Authentication is generally required to access secure data or enter a secure area. The requestor for access or entry is usually required to authenticate him or herself based or prove her or his identity by means of:
What the requestor individually knows as a secret, such as a password or a Personal Identification Number (PIN), or
What the requesting owner uniquely has, such as a passport, physical token, or an ID-card, or
What the requesting bearer individually is, such as biometric data, like a fingerprint or the face geometry.
Two-factor authentication, which requires a remote user to present both something they know and something they have such as a token, smart card or biometric image, is one of the most common methods used by organizations for identity assurance.
The true cost of a two-factor authentication solution is made up of several elements. First, there are the "product" acquisition cost elements. All two-factor authentication solutions are comprised of two main product components:
An end user device. The end user device provides the "something you have" factor that is uniquely bound to the individual.
An authentication server. The authentication server receives the information from the end user and determines whether the individual has presented the correct information. It also directs the system to either allow or deny access and provides the administrative interface.
Organizations also need to consider annual maintenance fees which usually include customer telephone support and ongoing software updates.
Implementation costs should be carefully examined and can vary widely depending on the operating environment. For example, organizations need to consider if there are additional third party products or any professional service integration required to complete the solution.
Finally, ongoing management costs need to be considered in determining the total cost of ownership. This would include administrator costs, deployment, and anticipated user service expenses.
Scaling Authentication for Very Large User Groups
Hardware and software solutions can be scalable enough for internal corporate use, but when the organization wants, or more often, is legally required to provide strong authentication for other parties such as partners, suppliers, or end customers, the deployment and management of hardware devices or software packages becomes a real challenge.
Moreover, as organizations face growing pressures to optimize their operations logistically and financially, many are considering alternatives to physical tokens to reduce the cost of two-factor authentication. But what kinds of options are there?

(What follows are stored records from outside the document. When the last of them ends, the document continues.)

Estimates from a network trained on simulations for possibly hypothetical materials:

* amorphous germanium-selenium-sulfur (21 at.% Ge, 10 at.% Se and 69 at.% S): ML-r2SCAN (remark: a learned potential made the glass) static relative permittivity ε_r 5.49
* a-Bi₂₇.₃Te₁₀.₆O₆₂.₁: ML-r2SCAN (remark: a learned potential made the glass) static relative permittivity ε_r 26.6
* a-Sr₂₄Nb₇.₆Zr₅.₆Hf₂.₈O₅₉.₉: ML-r2SCAN (remark: a learned potential made the glass) static relative permittivity ε_r 15.6
* amorphous Zn72Si14Hf14 oxide: ML-r2SCAN (remark: a learned potential made the glass) static relative permittivity ε_r 12.5
* amorphous Hf69H31 at 2.285 g/cm³: ML-r2SCAN (remark: a learned potential made the glass) static relative permittivity ε_r 16.5
* amorphous As49S33Se18: ML-r2SCAN (remark: a learned potential made the glass) static relative permittivity ε_r 10.2
* amorphous Ga50Ge26Zn24 oxide: ML-r2SCAN (remark: a learned potential made the glass) static relative permittivity ε_r 10.8
* amorphous In60Zn23Sn17 oxide: ML-r2SCAN (remark: a learned potential made the glass) static relative permittivity ε_r 15.6
* amorphous P27Sn73: ML-r2SCAN (remark: a learned potential made the glass) static relative permittivity ε_r 27.4
* amorphous Ti62Ge38 oxide: ML-r2SCAN (remark: a learned potential made the glass) static relative permittivity ε_r 16.2
* amorphous Si63B37 oxynitride with 43% N: ML-r2SCAN (remark: a learned potential made the glass) static relative permittivity ε_r 5.03
* a-Si₂₅.₈Ca₅.₉La₅.₂O₅₈.₇N₄.₄: ML-r2SCAN (remark: a learned potential made the glass) static relative permittivity ε_r 8.3
* a-Si₁₈.₇W₁₁O₇₀.₃: ML-r2SCAN (remark: a learned potential made the glass) static relative permittivity ε_r 5.75
* amorphous Mo73N27 oxide: ML-r2SCAN (remark: a learned potential made the glass) static relative permittivity ε_r 13.1
* amorphous tantalum-silicon (17 at.% Ta and 83 at.% Si, ρ = 2.267 g/cm³): ML-r2SCAN (remark: a learned potential made the glass) static relative permittivity ε_r 18.3
* amorphous Si61Al25Co14 oxynitride with 15% N: ML-r2SCAN (remark: a learned potential made the glass) static relative permittivity ε_r 6.20
* a-Ge₁₂.₃Nb₁₀.₄Si₈.₈O₆₈.₄: ML-r2SCAN (remark: a learned potential made the glass) static relative permittivity ε_r 7.9
* amorphous Zn39In38W23 oxide: ML-r2SCAN (remark: a learned potential made the glass) static relative permittivity ε_r 15.5
* a-(Zn₀.₈₄Mg₀.₁₆)O: ML-r2SCAN (remark: a learned potential made the glass) static relative permittivity ε_r 11.5
* amorphous Al42Nb24Zr24Hf10 oxide: ML-r2SCAN (remark: a learned potential made the glass) static relative permittivity ε_r 16.7
* amorphous Ta52Al37Si11 oxide: ML-r2SCAN (remark: a learned potential made the glass) static relative permittivity ε_r 11.4
* a-Mg₂₇.₁Zr₁₅.₃O₅₇.₆: ML-r2SCAN (remark: a learned potential made the glass) static relative permittivity ε_r 16.0
* amorphous Ti/Ta-doped HfO₂ (8 cation % Ti and 7 cation % Ta): ML-r2SCAN (remark: a learned potential made the glass) static relative permittivity ε_r 19.8
* amorphous Sr56Hf39Al5 oxide: ML-r2SCAN (remark: a learned potential made the glass) static relative permittivity ε_r 14.3
* a-Si₂₉.₈B₅.₇O₅₇.₄N₇.₁: ML-r2SCAN (remark: a learned potential made the glass) static relative permittivity ε_r 4.04
* a-Si₀.₂₀₂B₀.₇₉₈:H (11 at.% H, ρ = 1.953 g/cm³): ML-r2SCAN (remark: a learned potential made the glass) static relative permittivity ε_r 14.3
* amorphous germanium-silicon-tellurium-selenium (29 at.% Ge, 26 at.% Si, 13 at.% Te and 32 at.% Se): ML-r2SCAN (remark: a learned potential made the glass) static relative permittivity ε_r 14.0
* a-Si₂₂.₉Ba₇.₄B₃.₇La₃O₆₃.₁: ML-r2SCAN (remark: a learned potential made the glass) static relative permittivity ε_r 7.8
* amorphous Si46Al29Ta25 oxide: ML-r2SCAN (remark: a learned potential made the glass) static relative permittivity ε_r 6.74
* a-Al₅₀N₅₀: ML-r2SCAN (remark: a learned potential made the glass) static relative permittivity ε_r 10.6
* a-Te₁₅.₄Nb₁₁.₉Sn₄.₁O₆₈.₇: ML-r2SCAN (remark: a learned potential made the glass) static relative permittivity ε_r 22.4
* amorphous Ge20Se74S6: ML-r2SCAN (remark: a learned potential made the glass) static relative permittivity ε_r 7.5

Practically everyone today owns a mobile phone, at least those of us old enough to possess our own bank account and insurance - say anyone from fourth graders to grannies. For convenience and simplicity, why not provide strong authentication to online services based on the mobile phone - most of us carry the mobile anyway, right? Consider at face value the benefits provided by offering authentication using a device that users already own:
Increased security for accessing critical systems with minimal effort from end users
Reduced operational and maintenance costs with a tokenless solution
Rapid activation of new users, partners, and ad-hoc accounts - in minutes instead of days or weeks
Typically, mobile authentication can take place in two ways, via an on-device application or SMS (text messaging). The former option is active and requires the end user to download an application, a procedure that may not be supported by all mobile phones. The latter method is passive, allowing any user to be activated without providing any customer information.
Apart from sidestepping the nightmare of token life-cycle management and its related costs, transitioning strong authentication to mobile phones offers added value. Not only would it become the single master key to important services, it can provide add-on services such as credit card limit warnings and confirmation of unusually large transactions.
While mobile authentication is easily scalable to accommodate large numbers of users, organizations would need to consider that when they move from environments with just a few hundred users to those with several thousand they need to take into account the reliability of the SMS service. This in turn raises certain questions:
That being said, mobile authentication remains the fastest method to distribute to remote users. Imagine yourself on a business trip in South Africa and you lose the security token for accessing your corporate e-mail. Do you call your administrator and ask to have a new one couriered to you? You'd probably be back home by time the token arrived. This would not be the case if you were using a mobile authentication method.
Even if you do lose your mobile, you can purchase a replacement along with a prepaid SIM card. Then your administrator can immediately link your new prepaid number to your identity in the e-mail system. Login to your e-mail and authenticate using the OTP (One Time password) that you receive via SMS. Your mobile authentication service remains essentially uninterrupted! And your organization no longer needs to worry about the cost of replacing physical tokens - not for you or scores of other employees.